Plotinus was born around 204 CE — probably in Lycopolis in Egypt, though he was Roman in culture and wrote entirely in Greek. Almost everything we know about his life comes from the biography written by his student Porphyry, which serves as the introduction to the Enneads. According to Porphyry, Plotinus was deeply embarrassed by the fact of having a body — he refused to tell anyone where he was born or who his parents were, would not celebrate his birthday, and declined to be painted or sculpted, saying that it was enough to carry the image that nature had put on him without agreeing to leave a longer-lasting image of an image.
He came to philosophy late — at twenty-eight, in Alexandria, when he encountered the philosopher Ammonius Saccas and immediately recognised him as the teacher he had been searching for. He studied with Ammonius for eleven years without leaving. He then joined the military expedition of the Emperor Gordian III against Persia — hoping to study Persian and Indian philosophy at their sources — but the expedition ended disastrously with Gordian's murder. Plotinus made his way to Rome, where he established his school around 244 CE.

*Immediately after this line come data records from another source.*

{"formula": "Al₅In₃N₈", "sg": "Pm", "case": "Zn incorporated on the In sublattice (Zn_In) (site 1 of 3), 1 in 6", "xc": "DFT-r2SCAN", "calculated widest gap near the Fermi level [eV]": 2.175, "calculated gap between filled and empty levels [eV]": 0.000}
{"formula": "AlB2-type ZrB2", "sg": "P6/mmm", "case": "Hf substituting for Zr, 1 in 8", "xc": "MACE-MPA-0 (machine-learned potential)", "substitution energy [eV]": -0.09}
{"formula": "CuTi", "sg": "P4/mmm", "measured": "a = 3.14, c = 2.856 Å (δ, L1_0); CuTi (amorphous): density = 6.25 g/cm³", "xc": "DFT (LDA)", "lattice constant a [Å]": 2.614, "lattice constant c [Å]": 3.849, "density [g/cm³]": 7.036, "mean distance to the nearest neighbour [Å]": 2.614, "shortest distance between two atoms [Å]": 2.614}
{"formula": "VTi₂HfO₈", "sg": "Cm", "xc": "DFT-PBE", "remark": "doubtful", "electron effective mass [electron masses]": 2.96}
{"formula": "Si₃CGe₂", "sg": "I4̄m2", "case": "(100) facet, 7.3 Å film", "xc": "DFT-PBE", "mean distance to the nearest neighbour [Å]": 2.154, "distance between the film's outermost nuclei [Å]": 6.394, "shortest distance between two atoms [Å]": 1.855}
{"formula": "In₄AsN₃", "sg": "P4̄3m", "case": "neutral interstitial F (Fᵢ), 32-atom cell, from the pure elements", "xc": "PET-MAD-S 1.6 (machine-learned potential)", "formation energy [eV]": -2.71}
{"formula": "SnZrS₄", "sg": "P2/m", "case": "Se incorporated on the S sublattice (Se_S) (next to 1 Sn and 2 Zr), 1 in 16", "xc": "rev-vdW-DF2", "lattice constant a [Å]": 5.864, "lattice constant b [Å]": 3.669, "lattice constant c [Å]": 6.447, "mean distance from the doped site to its 3 nearest neighbours [Å]": 2.732, "change in volume per atom [%]": 0.922}
{"formula": "L12 AuCu₃", "sg": "Pm3̄m", "case": "neutral vacancy on the Au sublattice (V_Au), 32-atom cell", "xc": "DFT-r2SCAN", "density of states within about 0.4 eV of the Fermi level [states/eV per atom]": 0.277}
{"formula": "Ni₂PtCoSi₄", "sg": "P2₁/m", "xc": "SevenNet-0 (machine-learned potential)", "formation energy [eV per atom]": -0.56}
{"formula": "Pd₂CuRh₃", "sg": "P6̄2m", "xc": "revPBE", "magnetic moment [μB per atom]": 0.29}
{"formula": "Al₄CuRu", "sg": "R3̄m", "case": "Si incorporated on the Al sublattice (Si_Al) (10-fold site), 1 in 16", "xc": "DFT-PBE", "density of states within about 0.4 eV of the Fermi level [states/eV per atom]": 0.382}
{"formula": "HgCd₄Te₅", "sg": "Imm2", "case": "(100) facet, 4.6 Å film", "xc": "DFT-PBE", "ionization energy [eV]": 5.18}
{"formula": "Na₃HF₂", "sg": "C2/m", "xc": "PW91", "remark": "doubtful: it includes the strain energy of another functional's geometry", "formation energy [eV per atom]": -1.91}
{"formula": "trigonal Se", "sg": "P3₁21", "case": "neutral vacancy (V_Se), 27-atom cell, from the pure elements", "xc": "r2SCAN+D3(BJ)", "formation energy [eV]": 1.43}
{"formula": "Al₆NbTa", "sg": "C2/m", "case": "(010) facet, 3.8 Å film", "xc": "DFT-PBEsol", "mean distance to the nearest neighbour [Å]": 2.648, "distance between the film's outermost nuclei [Å]": 1.921, "shortest distance between two atoms [Å]": 2.618}
{"formula": "Zr₃O", "sg": "P6₃22", "measured": "Zr3O (P6322): a = 5.617, c = 5.185 Å (powder, doped, neutron diffraction)", "xc": "DFT-PBE", "lattice constant a [Å]": 5.652, "lattice constant c [Å]": 5.218}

In Rome, Plotinus attracted an extraordinary circle of students — senators, physicians, poets and the Emperor Gallienus himself, who reportedly considered granting Plotinus a ruined city in Campania to establish a philosophical community called Platonopolis. The project never materialised. Plotinus taught through discussion rather than formal lecture — Porphyry describes a seminar in which texts were read and Plotinus questioned and explored them with the group, rather than delivering polished lectures.

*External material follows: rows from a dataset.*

First-principles data

- heavily fluorine-doped SnO2 (P42/mnm) with 1.56% oxygen-site substitution (8.6×10²⁰ cm⁻³), periodic array of neutral dopants, at the undoped r2SCAN lattice, site symmetry mm2: r2SCAN (remark: not checked against measurements) ⟨dNN⟩ around F 2.199 Å, smallest interatomic separation between F and its nearest neighbors (NN) 2.176 Å, largest first-shell F–neighbor separation 2.210 Å, displacement of the F atom from its ideal lattice site 0.02 Å, average distance from the original host atom to its nearest neighbors before substitution 2.064 Å
- SnO2 (P42/mnm) with a substitutional fluorine concentration of 1.7×10²¹ cm⁻³ (3.12% of the oxygen positions), periodic array of neutral dopants, at the undoped r2SCAN lattice, site symmetry mm2: r2SCAN (remark: not checked against measurements) ⟨dNN⟩ around F 2.201 Å, smallest interatomic separation between F and its nearest neighbors (NN) 2.176 Å, largest first-shell F–neighbor separation 2.213 Å, displacement of the F atom from its ideal lattice site 0.01 Å, average distance from the original host atom to its nearest neighbors before substitution 2.064 Å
DFT results

Formula & Symmetry & Method & Remark & Magnetic moment [μ_B/atom] \\
\hline
ScSnSe$_3$ & R$\bar{3}$, #148 & r2SCAN+rVV10 & - & 0.00 \\
ordered Sn$_{0.5}$Si$_{0.5}$S$_2$ & C2/m, #12 & r2SCAN+rVV10 & - & 0.00 \\
Li3Ir3In2 & P-4m2 & r2SCAN+rVV10 & - & 0.00 \\
Tm2SnS5 & Imm2 & HSE06 & 4f moments left out & 0.00 \\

He began writing only in his fiftieth year. The fifty-four treatises that constitute the Enneads were written over the last sixteen years of his life, edited and arranged by Porphyry after his death. Porphyry reports that Plotinus experienced mystical union — the complete absorption of the individual soul into the One — four times during the years they were together. Plotinus died in 270 CE, reportedly saying: "Try to bring back the god in you to the divine in the All."